**Tasks to perform**
#1 From the daycare text, list in order every action by the mom that is named in the sentence starting "She literally was parking".
#2 According to the daycare text, how far away does the mom live?

**Reading passage**
☆ ☆ ☆ ☆

One big thing is that she seems weirdly obsessed with being in my house. We use the back door for daycare and you get to the playroom right from that entrance. There is no need for anyone (parent or child) to go into the rest of the house. It is a completely separate section of the house and closed off from the rest by lockable doors. This Mom insisted on showing up at my front door even after numerous reminders to use the back door. You have to walk through the entire house to get to the playroom coming in that way. After the first two times I started answering the front door with my shoes on and walking her back outside and around to the back door. Both times we walked through the house, she put her child down and attempted to follow behind them when they ran off the main hall and tried to go running around my living and dining rooms. She carries the child everywhere every other time. I don't even understand what the issue could be as the back door is at the end of the driveway, just a couple feet from where she parks her car to do drop off. She literally was parking, then carrying the kid and all their stuff all the way around the side of the house and up the big front porch and then walking through my entire house, dropping off, then trying to get me to let her walk through my house again to leave. She actually tried to "argue" when I told her to leave through the back door and she paused, sighed, then gave in when I explained that she couldn't walk through my whole main floor again, alone, because she wouldn't be able to lock the front door behind her.

Even during our first interview, when she was leaving she stopped to look in the closet beside the playroom (it was locked and she unlocked it) and when she came to drop off the paperwork she asked to use the washroom. She lives less than 5 minutes away but ok... So I walked her to the bathroom and returned to the playroom and was waiting with all her paperwork to bring home. She seemed to be taking a while so when I went to check on her, I found her and her child sitting on my couch, reading a book from my own child's (non-daycare) stash of toys! She at least looked a little sheepish and said her child ran off so she went to get them and that this was their favourite book. (I took the book and said that the rest of the house wasn't child-proofed so we don't bring the children on this side).

But 6 months in, it's still happening. She's showed up to the front door a few more times and I've ignored the knocking and just told her come to the back when she's called/texted for me to open the door. There was one time when the child was having a meltdown at drop off and I said come, we'll wave at mommy through the window. This one was strange because the mom went from looking sad that her child was having a tough time to just absolutely beaming and was like "Ya! Wave in the window!" but when I carried the child to the window, the mom visibly hunched down looking disappointed and was like "Oh, not the living room window?". Like... What? That's at the front of the house and part of my PERSONAL SPACE.

☆ ☆ ☆ ☆

**Source material**
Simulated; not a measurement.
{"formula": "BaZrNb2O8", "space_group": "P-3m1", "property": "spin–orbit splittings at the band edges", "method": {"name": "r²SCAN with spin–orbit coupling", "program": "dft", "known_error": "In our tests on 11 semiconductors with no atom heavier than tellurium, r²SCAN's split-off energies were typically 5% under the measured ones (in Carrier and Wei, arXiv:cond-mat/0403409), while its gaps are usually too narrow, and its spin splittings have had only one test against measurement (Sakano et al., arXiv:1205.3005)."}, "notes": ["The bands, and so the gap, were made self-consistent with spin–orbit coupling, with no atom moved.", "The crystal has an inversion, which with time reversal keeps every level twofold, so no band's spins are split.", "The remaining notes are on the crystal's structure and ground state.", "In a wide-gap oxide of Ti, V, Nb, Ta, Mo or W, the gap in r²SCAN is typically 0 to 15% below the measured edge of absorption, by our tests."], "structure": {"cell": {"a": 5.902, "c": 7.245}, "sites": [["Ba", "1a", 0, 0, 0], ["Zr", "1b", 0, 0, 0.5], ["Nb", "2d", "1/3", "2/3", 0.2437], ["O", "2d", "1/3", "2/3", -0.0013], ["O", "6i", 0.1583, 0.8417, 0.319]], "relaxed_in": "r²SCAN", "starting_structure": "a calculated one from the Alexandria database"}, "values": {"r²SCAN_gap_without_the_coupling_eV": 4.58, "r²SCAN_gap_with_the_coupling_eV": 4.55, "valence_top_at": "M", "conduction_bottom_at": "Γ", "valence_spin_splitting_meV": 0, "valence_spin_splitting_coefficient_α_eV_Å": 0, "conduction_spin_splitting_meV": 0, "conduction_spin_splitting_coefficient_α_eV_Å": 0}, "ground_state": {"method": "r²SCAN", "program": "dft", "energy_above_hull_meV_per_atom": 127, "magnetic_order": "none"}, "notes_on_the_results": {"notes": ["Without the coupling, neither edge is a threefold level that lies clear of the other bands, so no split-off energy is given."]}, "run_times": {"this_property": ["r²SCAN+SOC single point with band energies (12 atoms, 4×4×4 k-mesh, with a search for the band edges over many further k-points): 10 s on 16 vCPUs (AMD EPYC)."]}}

☆ ☆ ☆ ☆

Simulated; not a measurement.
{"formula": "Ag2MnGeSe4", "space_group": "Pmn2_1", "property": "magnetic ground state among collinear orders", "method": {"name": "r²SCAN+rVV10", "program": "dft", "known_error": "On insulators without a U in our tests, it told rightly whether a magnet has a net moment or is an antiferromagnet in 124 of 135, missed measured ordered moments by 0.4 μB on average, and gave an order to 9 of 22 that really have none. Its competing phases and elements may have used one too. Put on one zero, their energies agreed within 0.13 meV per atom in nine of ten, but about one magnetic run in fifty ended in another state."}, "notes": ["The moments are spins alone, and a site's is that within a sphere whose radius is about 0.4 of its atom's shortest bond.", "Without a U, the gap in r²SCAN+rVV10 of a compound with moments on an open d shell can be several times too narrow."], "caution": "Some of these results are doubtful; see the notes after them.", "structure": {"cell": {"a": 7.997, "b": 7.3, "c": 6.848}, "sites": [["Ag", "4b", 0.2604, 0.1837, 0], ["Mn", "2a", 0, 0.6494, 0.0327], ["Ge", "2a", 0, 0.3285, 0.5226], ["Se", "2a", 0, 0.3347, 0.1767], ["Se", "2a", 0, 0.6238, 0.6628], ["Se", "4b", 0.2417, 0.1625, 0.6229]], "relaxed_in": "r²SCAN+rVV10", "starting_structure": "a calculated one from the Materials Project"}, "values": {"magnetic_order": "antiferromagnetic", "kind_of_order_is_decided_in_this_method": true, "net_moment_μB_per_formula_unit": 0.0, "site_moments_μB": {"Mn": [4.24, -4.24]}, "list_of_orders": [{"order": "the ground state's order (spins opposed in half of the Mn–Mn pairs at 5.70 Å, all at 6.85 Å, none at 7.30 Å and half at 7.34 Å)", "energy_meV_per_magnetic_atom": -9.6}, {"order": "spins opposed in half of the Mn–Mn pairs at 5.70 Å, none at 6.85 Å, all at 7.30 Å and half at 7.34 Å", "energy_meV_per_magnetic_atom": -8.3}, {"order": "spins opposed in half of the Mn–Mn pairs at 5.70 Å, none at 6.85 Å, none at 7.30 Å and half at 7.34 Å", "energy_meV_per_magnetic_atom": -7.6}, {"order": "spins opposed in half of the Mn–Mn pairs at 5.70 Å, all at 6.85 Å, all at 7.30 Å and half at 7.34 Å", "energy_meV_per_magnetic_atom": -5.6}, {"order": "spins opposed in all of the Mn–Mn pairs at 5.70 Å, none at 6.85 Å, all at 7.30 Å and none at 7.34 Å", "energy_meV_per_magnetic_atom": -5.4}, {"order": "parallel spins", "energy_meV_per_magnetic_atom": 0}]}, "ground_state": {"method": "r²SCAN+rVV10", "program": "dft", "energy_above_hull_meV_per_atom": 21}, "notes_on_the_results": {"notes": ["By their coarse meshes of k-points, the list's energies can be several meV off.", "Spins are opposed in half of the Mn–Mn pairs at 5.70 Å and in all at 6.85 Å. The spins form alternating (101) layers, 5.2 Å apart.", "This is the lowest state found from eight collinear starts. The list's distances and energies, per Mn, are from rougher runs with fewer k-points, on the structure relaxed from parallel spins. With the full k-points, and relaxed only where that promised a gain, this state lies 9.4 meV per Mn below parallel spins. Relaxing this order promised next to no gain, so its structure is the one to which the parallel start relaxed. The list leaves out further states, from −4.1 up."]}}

☆ ☆ ☆ ☆

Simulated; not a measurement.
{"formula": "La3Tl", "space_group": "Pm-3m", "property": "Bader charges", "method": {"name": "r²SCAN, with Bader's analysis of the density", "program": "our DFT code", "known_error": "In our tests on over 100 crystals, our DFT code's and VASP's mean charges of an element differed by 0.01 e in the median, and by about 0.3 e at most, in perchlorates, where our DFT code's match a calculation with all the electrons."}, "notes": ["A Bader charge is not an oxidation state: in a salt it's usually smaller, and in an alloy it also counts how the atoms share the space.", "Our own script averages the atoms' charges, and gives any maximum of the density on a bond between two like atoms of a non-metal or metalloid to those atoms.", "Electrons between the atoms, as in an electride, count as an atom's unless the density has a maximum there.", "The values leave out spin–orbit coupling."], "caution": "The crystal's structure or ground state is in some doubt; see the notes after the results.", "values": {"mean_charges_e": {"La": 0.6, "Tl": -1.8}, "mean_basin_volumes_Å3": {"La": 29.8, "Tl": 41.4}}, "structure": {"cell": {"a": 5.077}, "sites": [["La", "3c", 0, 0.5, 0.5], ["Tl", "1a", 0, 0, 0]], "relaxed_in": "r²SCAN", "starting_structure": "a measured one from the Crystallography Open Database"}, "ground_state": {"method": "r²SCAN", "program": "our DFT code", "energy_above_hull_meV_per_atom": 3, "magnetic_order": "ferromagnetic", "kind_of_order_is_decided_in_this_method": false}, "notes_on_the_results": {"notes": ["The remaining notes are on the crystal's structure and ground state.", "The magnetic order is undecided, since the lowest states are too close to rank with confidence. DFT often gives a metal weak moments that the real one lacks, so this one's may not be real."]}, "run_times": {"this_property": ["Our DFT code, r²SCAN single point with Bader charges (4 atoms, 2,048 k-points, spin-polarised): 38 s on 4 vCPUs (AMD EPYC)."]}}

☆ ☆ ☆ ☆

**Results for each task**
#1
- Parking
- Carrying the kid and all their stuff all the way around the side of the house and up the big front porch
- Walking through the entire house
- Dropping off
- Trying to get the writer to let her walk through the house again to leave

#2 Less than 5 minutes away.